How I prove the underline text:

A line that touch only with one point a circle called **tangent**.__ By the symmetry property of the circle we can show that the tangent is normal (vertical) to radius in the point of tangent.__

What are the meaning of the property of symmetry and the __connection__ to the tangential line?

There are probably many ways you could use symmetry in such a proof; I'm not sure what the author specifically had in mind. Halls' idea, I think, is that if you reflect the entire figure (circle and tangent line) over the line through the center O and the point of tangency C, it must remain unchanged (that's what symmetry means); so the angles on each side at C must be equal.
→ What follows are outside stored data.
Relaxed structures from a DFT study of gaseous PHBr; name: bromohydridophosphorus

They can include metastable forms and fragments. An ion may have rearranged or come apart. Learned potentials proposed many of the starting structures.

The neutral form of PHBr (1 Br, 1 H and 1 P atoms, doublet), relaxed in ωB97X-D3(BJ):
3
pbc="F F F"
P -0.759 0.294 -0.192
H -0.634 -1.008 0.361
Br 1.394 0.714 -0.169

The cation of PHBr (1 Br, 1 H and 1 P atoms, charge +1, singlet), relaxed in ωB97X-D3(BJ):
3
pbc="F F F"
P -0.705 0.304 -0.195
H -0.624 -1.003 0.362
Br 1.329 0.699 -0.167

The anion of PHBr (1 Br, 1 H and 1 P atoms, charge -1, singlet), relaxed in ωB97X-D3(BJ):
3
pbc="F F F"
P -0.759 0.426 -0.201
H -0.81 -0.919 0.265
Br 1.569 0.493 -0.064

That implies they are both right angles.

You could also approach this as a proof by contradiction, by supposing that the line is

*not *perpendicular to the radius, doing the reflection, and showing that the line would not be tangent (because it would have to intersect the circle in two points).

If you want help figuring out what proof the author was thinking of, perhaps that would be clearer if we saw more of the context, including the explicit statement of the symmetry property of the circle, and any other examples of how the author uses symmetry. That's what I'd be looking at if I were you.

Incidentally, I would say "the tangent is perpendicular to the radius"; the word "normal" is valid, but I'd use it in different contexts, while "vertical" is not appropriate here.